| """Build retrieval-augmented SFT data. |
| |
| Two skills mixed: |
| (A) GROUNDED answering from context (SberQuAD): teaches "use the provided context". |
| prompt = "Контекст: {ctx}\nВопрос: {q}\nОтвет:" ; answer = " {span}"<eos> |
| (B) GENERAL instruction following (saiga_scored, no context), to keep fluency. |
| prompt = "Вопрос: {q}\nОтвет:" ; answer = " {bot}"<eos> |
| Loss only on answer (prompt+pad = -100).

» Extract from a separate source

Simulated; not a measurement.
{"formula": "YScIr2", "space_group": "P4/mmm", "property": "surface energy and work function", "of": {"face": "(1 0 0)", "terminations": ["YSc, with 2 Ir at 1.63 Å beneath it as cut", "2 Ir, with YSc at 1.63 Å beneath it as cut"]}, "method": {"name": "r²SCAN on a slab", "program": "dft", "known_error": "In our r²SCAN tests, work functions were 0.2 eV too low on average and up to 0.7 (37 faces of 16 crystals), and five elements' mean surface energies within 21% of measurement; compounds' are untested."}, "notes": ["The surface stress is rough: in our test on one face of a metal, it went from 0.8 to 1.9 N/m with the mesh and the thickness.", "The slab's two sides differ, so its energy and stress are their means, and any pair of numbers is in the order of the terminations.", "The slab is bare and stoichiometric. A learned potential (PET-OMat) chose its cut and starting positions, from which r²SCAN relaxed it, with its middle held. A reconstruction may have been missed, and no other thickness was tried.", "The values leave out spin–orbit coupling."], "values": {"mean_surface_energy_J_per_m2": 2.4, "work_function_eV": [3.54, 4.43], "mean_tensile_surface_stress_averaged_over_directions_N_per_m": -0.2, "outer_atoms_move_out_from_slab_middle_A": [{"Y": 0.04, "Sc": -0.12}, {"Ir": -0.36}]}, "structure": {"cell": {"a": 3.262, "c": 6.844}, "sites": [["Y", "1a", 0, 0, 0], ["Sc", "1b", 0, 0, 0.5], ["Ir", "2h", 0.5, 0.5, 0.2703]], "relaxed_in": "r²SCAN", "starting_structure": "a calculated one from the Alexandria database", "slab": {"atoms": 20, "thickness_A": 16.3, "surface_cell": {"a": 3.26, "b": 6.84, "gamma": 90.0}}}, "ground_state": {"method": "r²SCAN", "program": "dft", "energy_above_hull_meV_per_atom": 28, "magnetic_order": "none"}, "notes_on_the_results": {"notes": ["The cut breaks 17.9 Sc–Ir (2.79 Å), 17.9 Y–Ir (2.96 Å), 9.0 Ir–Ir (3.26 Å), 4.5 Sc–Sc (3.26 Å) and 4.5 Y–Y (3.26 Å) bonds per nm², for the two new faces together.", "Another cut of this face gives 2.01 J/m².", "Another cut of this face gives 2.22 J/m²."]}, "run_times": {"this_property": ["The learned potential PET-OMat, first guess at the structure, which DFT may not use (4 atoms): 11 s on 4 vCPUs (AMD EPYC).", "The learned potential PET-OMat, screening and relaxations of candidate slabs, 4 runs (at most 112 atoms): from 16 s (1 face) to 2.4 min (14 faces) on 16 vCPUs, summing to 3.8 min.", "r²SCAN relaxation in a fixed cell, 5 runs (cell with vacuum): from 25 s (16 atoms, 64 k-points, 4 steps) to 97 s (20 atoms, 72 k-points, 5 steps) on 16 vCPUs (Intel Xeon), summing to 5.3 min.", "r²SCAN single point, 5 runs: from 14 s (8 atoms, 1,620 k-points) to 4.8 min (40 atoms, 81 k-points, cell with vacuum) on 16 vCPUs (Intel Xeon), summing to 9.3 min.", "r²SCAN single point, 4 runs: from 38 s (8 atoms, 1,440 k-points) to 86 s (16 atoms, 144 k-points, cell with vacuum) on 4 vCPUs (Intel Xeon), summing to 3.6 min.", "Together these used 5.1 vCPU-hours.", "These runs were for 5 cuts of its faces together."]}}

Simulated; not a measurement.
{"formula": "Sr2Ni2In3", "space_group": "C2/m", "property": "Bader charges", "method": {"name": "r²SCAN, with Bader's analysis of the density", "program": "our DFT code", "known_error": "In our tests on over 100 crystals, our DFT code's and VASP's mean charges of an element differed by 0.01 e in the median, and by about 0.3 e at most, in perchlorates, where our DFT code's match a calculation with all the electrons."}, "notes": ["A Bader charge is not an oxidation state: in a salt it's usually smaller, and in an alloy it also counts how the atoms share the space.", "Our own script averages the atoms' charges, and gives any maximum of the density on a bond between two like atoms of a non-metal or metalloid to those atoms.", "Electrons between the atoms, as in an electride, count as an atom's unless the density has a maximum there."], "structure": {"cell": {"a": 11.22, "b": 4.34, "c": 7.831, "beta": 119.7}, "sites": [["Sr", "4i", 0.3611, 0, 0.2273], ["Ni", "4i", 0.3793, 0, 0.8034], ["In", "2a", 0, 0, 0], ["In", "4i", 0.1476, 0, 0.4449]], "relaxed_in": "r²SCAN", "starting_structure": "a calculated one from the Alexandria database"}, "values": {"mean_charges_e": {"Sr": 1.29, "Ni": -0.73, "In": -0.37}, "mean_basin_volumes_Å3": {"Sr": 20.8, "Ni": 20.7, "In": 27.5}}, "ground_state": {"method": "r²SCAN", "program": "our DFT code", "energy_above_hull_meV_per_atom": 96, "magnetic_order": "none"}, "run_times": {"this_property": ["Our DFT code, r²SCAN single point with Bader charges (7 atoms, 576 k-points): 14 s on 16 vCPUs (AMD EPYC)."]}}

Saves /root/sft_rag.pt. |
| """ |
| import torch, random |
| from datasets import load_dataset |
| from tokenizers import Tokenizer |
|
|
| TOK = "/root/ru_tok.json" |
| OUT = "/root/sft_rag.pt" |
| MAXLEN = 512 |
| MINSCORE = 8 |
|
|
| tok = Tokenizer.from_file(TOK) |
| BOS = tok.token_to_id("<bos>") |
| EOS = tok.token_to_id("<eos>") |
|
|
|
|
| def enc(s): |
| return tok.encode(s).ids |
|
|
|
|
| examples = [] |
|
|
| |
| sq = load_dataset("sberquad", split="train") |
| pre = enc("Контекст: ") |
| n_ctx_trunc = 0 |
| for r in sq: |
| ctx, q = r["context"].strip(), r["question"].strip() |
| ans = r["answers"]["text"][0].strip() if r["answers"]["text"] else "" |
| if not ctx or not q or not ans: |
| continue |
| midq = enc("\nВопрос: " + q + "\nОтвет:") |
| a_ids = enc(" " + ans) + [EOS] |
| budget = MAXLEN - 1 - len(pre) - len(midq) - len(a_ids) |
| if budget < 32: |
| continue |
| c_ids = enc(ctx) |
| if len(c_ids) > budget: |
| c_ids = c_ids[:budget]; n_ctx_trunc += 1 |
| ids = [BOS] + pre + c_ids + midq + a_ids |
| labels = [-100] * (len(ids) - len(a_ids)) + a_ids |
| examples.append({"ids": ids, "labels": labels}) |
| n_sq = len(examples) |
|
|
| |
| sa = load_dataset("IlyaGusev/saiga_scored", split="train") |
| for r in sa: |
| if not (r["language"] == "Russian" and not r["is_bad_by_regex"] |
| and (r["opus_score"] or 0) >= MINSCORE and r["turns"] <= 1 |
| and len(r["messages"]) >= 2 |
| and r["messages"][0]["role"] == "user" |
| and r["messages"][1]["role"] == "bot"): |
| continue |
| u = r["messages"][0]["content"].strip() |
| b = r["messages"][1]["content"].strip() |
| if not u or not b: |
| continue |
| p_ids = enc(f"Вопрос: {u}\nОтвет:") |
| a_ids = enc(" " + b) + [EOS] |
| ids = [BOS] + p_ids + a_ids |
| if len(ids) > MAXLEN: |
| continue |
| labels = [-100] * (1 + len(p_ids)) + a_ids |
| examples.append({"ids": ids, "labels": labels}) |
| n_sa = len(examples) - n_sq |
|
|
| random.seed(0) |
| random.shuffle(examples) |
| nval = 1000 |
| val, train = examples[:nval], examples[nval:] |
| torch.save({"train": train, "val": val}, OUT) |
| ntok = sum(len(e["ids"]) for e in examples) |
| print(f"sberquad={n_sq} (ctx_trunc={n_ctx_trunc}) saiga={n_sa} total={len(examples)} " |
| f"train={len(train)} val={len(val)} tokens={ntok/1e6:.2f}M avg_len={ntok/len(examples):.0f}") |
| print("saved", OUT) |
|
|